Final answer:
When a CAE notices a possible conflict of interest in contract bidding involving the CEO, the appropriate action is to gather evidence and report to the audit committee chair. This ensures proper governance and oversight while preventing immediate escalation to potentially biased parties. It aligns with the corporate governance framework meant to protect shareholder interests.
Step-by-step explanation:
If a chief audit executive (CAE) suspects that a supplier was given an unfair advantage in the bidding on a contract due to the CEO's involvement with the supplier's board, the CAE should handle the situation with caution and integrity. The best course of action would be to obtain supporting documentation and present the findings to the chair of the audit committee.

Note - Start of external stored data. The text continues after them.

## MgCaSTe (Amm2, orthorhombic)
DFT (PBEsol) results
formation enthalpy: -1.37 eV atom⁻¹

## ruthenium aluminum carbide RuAlC (P2₁/m, monoclinic)
PBEsol+DMFT results
largest lasting magnetic moment of any d shell in the paramagnetic regime: 0.113 μ_B
maximum instantaneous local moment of a d shell: 1.553 μ_B
quasi-particle mass in units of the bare band mass: 1.157

## calcium zinc oxide Ca₃ZnO₄ (Amm2, orthorhombic)
DFT (PBEsol) results
calculated smallest direct gap: 2.404 eV

## Mn-Fe-Pt-Co compound Mn₃Fe₃PtCo (P4mm, tetragonal)
r2SCAN meta-GGA results
net spin moment: 2.78 μB/atom

## silicon(IV) fluoride (SiF₄) (C2/c, monoclinic)
r2SCAN+D3(BJ) results
electron effective mass m*: 0.63 m_e

## LaRhPdSbAs (P4/nmm), -3% biaxial strain in the (001) plane
PET-OMat-S (machine-learned potential) results
E(ε) − E(0): 16.63 meV per atom
⟨σ_∥⟩ (tension positive): -4.261 GPa

## NaFeO2 (P2/c)
DFT (PBEsol) results
formation enthalpy: -1.40 eV atom⁻¹
measured: NaFeO2 (orthorhombic, Pna21): formation enthalpy -698.3 kJ/mol (298 K)

## cesium sodium iron fluoride Cs₂NaFeF₆ (Fm3̄m, cubic)
GW (G0W0@r2SCAN) results
calculated energy gap: 6.97 eV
Simulation summary

Crystal & Symmetry & System & Functional & Remark & Result \\
\hline
(211) praseodymium stannate surface & Fd-3m, cubic & - & band alignment in G0W0 (on r2SCAN's bands) & a learned potential puts a cut that couldn't be used 0.40 J/m² lower; 4f levels left out & IP (G0W0, most stable surface) 7.53 eV; G0W0 electron affinity 2.55 eV \\
(01-18) CdGaSbTe surface & R3m, rhombohedral & - & band alignment in G0W0 (on r2SCAN's bands) & - & IP (G0W0, most stable surface) 5.55 eV; G0W0 electron affinity 4.84 eV \\
Al4SnO7 & C2/c & (100) surface & band alignment in G0W0 (on r2SCAN's bands) & - & IP (G0W0, most stable surface) 7.72 eV; EA (G0W0, most stable surface) 2.48 eV \\
(101) RbBaPS4 surface & Pnma, orthorhombic & - & band alignment in G0W0 (on r2SCAN's bands) & - & IP (G0W0, most stable surface) 6.18 eV; G0W0 electron affinity 1.94 eV \\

Calculated properties

| Crystal | Space group | Case | Functional | Remark | Result |
|---|---|---|---|---|---|
| V2ReS6 | Cm | uniaxial strain ε = +0.75% along [010] | HSE06+D3(BJ) | - | density of states within about 0.2 eV of the Fermi level 0.319 states/eV per atom |
| MnCo3Pt2Ni2 | P-4m2 | P = 4 GPa | hybrid DFT (HSE06) | - | density of states within about 0.2 eV of the Fermi level 0.378 states/eV per atom; spin polarisation near the Fermi level -38.76 %; largest spin moment on one atom 4.075 μB |
| C15 PuNi2 | - | - | rMS-RPBEl | doubtful: the average over energy may be far from the value at the Fermi level itself, and can even change the other way | density of states within about 0.2 eV of the Fermi level 2.230 states/eV per atom |
| FeCo3B4 | Pm | uniaxial strain ε = -2.25% along [010] | DFT (r2SCAN) | - | density of states within about 0.2 eV of the Fermi level 0.337 states/eV per atom; spin polarisation near the Fermi level -37.71 %; largest spin moment on one atom 1.555 μB |
| Cd2CoPtN | P4/mmm | - | HSEsol | - | density of states within about 0.2 eV of the Fermi level 0.240 states/eV per atom; shear modulus (Hill average) 35.36 GPa; Young's modulus (Hill average) 98.24 GPa; elastic constant C11 194.4 GPa; elastic constant C12 79.24 GPa; elastic constant C13 101.7 GPa |
| Ru3NiGa4 | R-3m | - | DFT (r2SCAN) | - | density of states within about 0.2 eV of the Fermi level 0.285 states/eV per atom |
| Y5N | R-3m | uniaxial strain ε = -2.25% along [1-100] | DFT-PBEsol | - | density of states within about 0.2 eV of the Fermi level 1.020 states/eV per atom; energy relative to the unstrained cell 3.987 meV/atom; uniaxial stress, positive in tension -2.237 GPa |
| Ni5Cu | P-6m2 | biaxial ε∥ = +1.5%, (0001) plane | DFT (r2SCAN) | - | density of states within about 0.2 eV of the Fermi level 1.216 states/eV per atom; spin polarisation near the Fermi level -75.47 %; largest spin moment on one atom 0.778 μB; orbital moment of the most magnetic element 0.053 μB; energy relative to the unstrained cell 5.782 meV/atom; mean in-plane stress, positive in tension 5.631 GPa |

DFT results

Calculations on CsLu₂CuTeSe₃ in No. 63 with r2SCAN+rVV10 yield a volume of 27 Å³ per atom. With r²SCAN, we obtain for the (100) surface plane of LuTi₇N₈ in No. 225 a surface energy of 1.4 J/m². Calculations on ordered GaSb₀.₂₅As₀.₇₅ in No. 156 with r2SCAN+rVV10 yield a volume of 24 Å³ per atom. Calculations on In3Mo2Te4Se3 in P-6 with HSE06 yield a calculated band gap of 1.1 eV. With r²SCAN, we obtain for the (0001) surface plane of ZrIrAs in No. 186 a surface energy of 1.5 J/m². With r2SCANh, we obtain for Li₇Ag₂Ta₁₅O₄₄ in No. 146 a volume of 12 Å³ per atom. With the study of doping limits (r2SCAN+rVV10, against HSE06's band edges), we obtain for NaYZn₂S₄ in No. 164 a p-type doping limit above the valence-band top of 0.36 eV and a n-type doping limit below the conduction-band bottom of 0.24 eV. Calculations on 4H-SiC with HSE06 yield a net magnetic moment of 0.0 μB per atom.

This approach maintains the appropriate chain of command and governance structures without immediately escalating the issue to the board of directors or senior management, where a conflict of interest might be present. It's essential that the audit committee, which is responsible for overseeing the financial reporting and disclosure process, is informed of any such suspicions. They are in a good position to ensure a thorough investigation without bias. Additionally, contacting an outside institution, like the auditing firm hired by the company or large shareholders, could be a step considered if the audit committee does not adequately address the CAE's concerns. In corporate governance, the board of directors is elected by the shareholders and is the first line of oversight for top executives. Other governance institutions include an independent auditing firm and outside investors, especially major stakeholders. In cases like Lehman Brothers, it was observed that these governance measures did not stop the inaccuracy of financial information. But in theory, these mechanisms are put in place to prevent such scenarios and protect the interests of shareholders.